Proving $\lim_{n \to \infty} \frac{n}{4^n}=0$

Question

Why is

$$\lim_{n \to \infty} \frac{n}{4^n}=0\text{ ?}$$

Having a hard time proving this one with the definitions of the limit of a sequence.
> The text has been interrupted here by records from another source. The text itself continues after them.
Relaxed structures from a DFT study of a Ga vacancy near the interface of Al2O3 on GaN(0001)

They can include metastable forms and reference structures, such as a clean host or a free molecule. Learned potentials proposed many of the starting structures, and made any amorphous part.

A periodic cell (Al52Ga74H4N75O79, charge -1), relaxed in r2SCAN:
284
Lattice="11.4785 0 0 -0.4415 11.47 0 -0.3313 -0.3754 23.6772" pbc="T T T"
N 5.561 3.208 0.031
N 7.848 5.448 0.02
N 0.783 10.028 0.048
N 8.733 2.395 0.11
N 2.531 3.957 0.142
N 10.932 4.732 0.123
N 6.942 8.501 0.148
N 6.535 0.1 0.226
N 0.314 1.62 0.17
N 4.73 6.199 0.225
N 3.896 9.298 0.209
N 1.68 7.013 0.254
N 10.026 7.781 0.31
N 9.139 10.825 0.295
Ga 5.153 1.407 0.648
Ga 2.14 2.116 0.676
Ga 7.357 3.695 0.665
Ga 10.468 2.951 0.765
Ga 1.199 5.213 0.795
Ga 9.545 5.951 0.823
Ga 2.542 10.549 0.772
Ga 10.95 11.269 0.807
Ga 8.285 0.671 0.858
Ga 4.316 4.455 0.926
Ga 6.533 6.696 0.858
Ga 3.484 7.498 0.945
Ga 0.335 8.289 0.859
Ga 8.647 9.016 0.92
Ga 5.652 9.753 0.859
N 5.189 1.281 2.622
N 2.052 2.061 2.629
N 7.43 3.661 2.649
N 10.502 2.906 2.717
N 1.18 5.219 2.726
N 6.608 6.732 2.725
N 2.528 10.559 2.732
N 10.927 11.293 2.747
N 8.276 0.628 2.786
N 9.603 5.944 2.768
N 3.355 7.544 2.801
N 0.305 8.264 2.792
N 8.685 9.041 2.842
N 5.633 9.761 2.794
N 4.254 4.241 2.902
Ga 5.715 3.025 3.215
Ga 2.403 3.845 3.242
Ga 3.423 0.86 3.315
Ga 0.318 1.604 3.349
Ga 6.507 0.065 3.369
Ga 8.733 2.421 3.357
Ga 10.916 4.698 3.377
Ga 7.785 5.466 3.354
Ga 1.695 6.997 3.395
Ga 10.018 7.743 3.388
Ga 6.899 8.422 3.423
Ga 3.851 9.223 3.397
Ga 0.787 10.035 3.398
Ga 9.158 10.81 3.402
Ga 4.308 4.436 4.953
N 5.7 3.112 5.193
N 2.458 3.909 5.221
N 6.511 0.107 5.329
N 3.425 0.874 5.284
N 0.335 1.638 5.313
N 8.746 2.421 5.32
N 10.92 4.711 5.34
N 7.821 5.478 5.334
N 1.657 6.997 5.371
N 10.043 7.768 5.355
N 6.902 8.466 5.403
N 3.866 9.231 5.384
N 0.778 10.061 5.356
N 9.165 10.823 5.36
Ga 5.183 1.407 5.905
Ga 2.108 2.159 5.924
Ga 7.405 3.695 5.906
Ga 1.216 5.218 5.943
Ga 8.28 0.64 5.95
Ga 10.509 2.925 5.962
Ga 9.595 5.989 5.962
Ga 0.328 8.283 5.987
Ga 8.709 9.033 5.977
Ga 5.62 9.803 5.983
Ga 2.547 10.568 5.966
Ga 10.939 11.34 5.986
Ga 6.519 6.681 6.093
Ga 3.382 7.467 6.088
N 4.629 5.79 6.227
N 4.411 4.88 7.635
N -0.056 -0.057 7.949
N 8.301 0.694 7.911
N 5.177 1.537 7.859
N 2.131 2.28 7.891
N 10.533 2.972 7.931
N 7.453 3.784 7.868
N 1.212 5.319 7.932
N 9.625 6.045 7.924
N 8.786 9.13 7.938
N 5.635 9.93 7.94
N 2.532 10.691 7.923
N 6.608 6.895 8.015
N 3.401 7.678 8.017
N 0.343 8.347 7.954
Ga 5.652 3.36 8.351
Ga 2.61 4.095 8.394
Ga 6.512 0.266 8.538
Ga 3.43 0.998 8.549
Ga 8.748 2.477 8.518
Ga 0.378 1.715 8.604
Ga 10.918 4.769 8.561
Ga 7.879 5.56 8.586
Ga 4.815 6.499 8.596
Ga 1.661 7.105 8.609
Ga 10.07 7.816 8.592
Ga 7.014 8.7 8.559
Ga 3.859 9.457 8.579
Ga 0.797 10.119 8.611
Ga 9.214 10.918 8.575
N 5.616 3.344 10.317
N 2.64 4.045 10.404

I'm trying to apply Bernoulli's inequality to $2^n$ to make it easier for myself but I'm completely lost.

Answer 1

There is some $N \geq 1$ such that for all $n \geq N$ we have $$ \frac{n}{4^{n}} = \frac{n}{2^{2n}} < \frac{n}{2^{n}} \leq \frac{n}{n^{2}} = \frac{1}{n}; $$ if $\varepsilon > 0$, then $n \geq \lceil \frac{1}{\varepsilon} \rceil + 1$ only if $\frac{1}{n} < \varepsilon$; therefore, if $n \geq \max \{ N, \lceil \frac{1}{\varepsilon} \rceil + 1 \}$, then $\frac{1}{n} < \varepsilon$.

Answer 2

By the Bernoulli Inequality, we have $2^n\ge 1+n$ for every positive integer $n$, and therefore $4^n=2^n\cdot 2^n\ge (1+n)^2$. Thus if $n\ge 1$, then $$\frac{n}{4^n}\le \frac{n}{(n+1)^2}\lt \frac{n}{n^2}=\frac{1}{n}.$$ Now producing, for given $\epsilon\gt 0$, an appropriate $N$ should not be difficult.